Fourier transform spectroscopy and direct potential fit of a shelflike state: Application to E(4)¹Σ⁺ KCs

The paper presents high-resolution experimental study and a direct potential construction of a shelflike state E(4)¹Σ⁺ of the KCs molecule converging to K(4²S) + Cs(5²D) atomic limit; such data are of interest for selecting optical paths for producing and monitoring cold polar diatomics.
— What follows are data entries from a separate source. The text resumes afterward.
Estimates, from a fitted model

# ML-estimated volume per atom [Å³]; ML-estimated elastic modulus [GPa]; ML-estimated shear modulus [gigapascals]; ML-estimated formation enthalpy [eV/atom]; ML-estimated thermal conductivity [W/mK]
EuIrSn1.8Fe0.2, 22.8 100 37.4 -0.64 2.0
TbCO, 14.69 100 39.8 -2.3 5.5
CaCuMo$_2$O$_8$, 13.65 80 30.4 -2.1 2.2
K2Ga2S6Ge, 25.2 35 13.3 -1.1 1.3
NiH$_6$C$_2$SON, 10.10 28 10.8 -0.33 1.8
Ru$_{0.94}$Cu$_{0.06}$O$_2$, 10.35 260 97 -1.1 24
Nd$_2$CuTe$_2$Cr$_2$O$_{14}$ (#2), 12.91 140 52 -2.2 2.8
V$_2$BP$_3$S$_{12}$, 22.4 30 11.8 -0.58 2.4
Rb$_2$NiO$_2$F, 18.56 41 15.5 -1.8 1.4
Ni$_3$Ir (#225), 11.82 260 98 0.01 65
Sr$_3$Rh$_4$Pb$_{11.7}$Ge$_{1.3}$, 25.3 59 21.8 -0.37 7.5
AlSnPd$_3$SeS, 18.29 80 30.5 -0.68 14
Rb$_2$MnSO$_4$Cl$_3$, 22.0 20 8.0 -1.9 1.0
Sr$_2$Ca$_6$Sb$_5$, 33.7 53 21.8 -1.2 2.2
K$_3$GdGa$_3$Sb$_{12}$S$_{12}$I, 28.6 36 14.4 -0.67 0.70
Li$_9$Ti$_{14}$O$_{35}$, 10.81 170 64 -3.1 3.7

The collisionally enhanced laser induced fluorescence (LIF) spectra corresponding to both spin-allowed E(4)¹Σ⁺ → X(1)¹Σ⁺ and spin-forbidden E(4)¹Σ⁺ → a(1)³Σ⁺ transitions of KCs were recorded in visible region by Fourier transform spectrometer with resolution of 0.03 cm⁻¹. Overall about 1650 rovibronic term values of the E(4)¹Σ⁺ state of ³⁹K¹³³Cs and ⁴¹K¹³³Cs isotopologues nonuniformly covering the energy range [16987, 18445] cm⁻¹ above the minimum of the ground X-state were determined with the uncertainty of 0.01 cm⁻¹. Experimental data field is limited by vibrational levels v′ ∈ [2, 74] with rotational quantum numbers J′ ∈ [1, 188]. The closed analytical form for potential energy curve (PEC) based on Chebyshev polynomial expansion (CPE) was implemented to a direct potential fit (DPF) of the experimental term values of the most abundant ³⁹K¹³³Cs isotopologue. Besides analyticity, regularity, correct long-range behavior, and nice convergence properties, the CPE form demonstrated optimal balance on flexibility and constraint for the DPF of a shelflike state aggravated by a limited data set. The mass-invariant properties of the CPE PEC were tested by the prediction of rovibronic term values of the ⁴¹K¹³³Cs isotopomer which coincided with their experimental counterparts with standard deviation of 0.0048 cm⁻¹. The CPE modeling is compared with the highly flexible pointwise inverted perturbation approach model, as well as with conventional Dunham analysis of restricted data set v′ ⩽ 50. Reliability of the empirical PEC is additionally confirmed by good agreement between the calculated and experimental relative intensity distributions in the long E(v′) → X(v″) LIF progressions.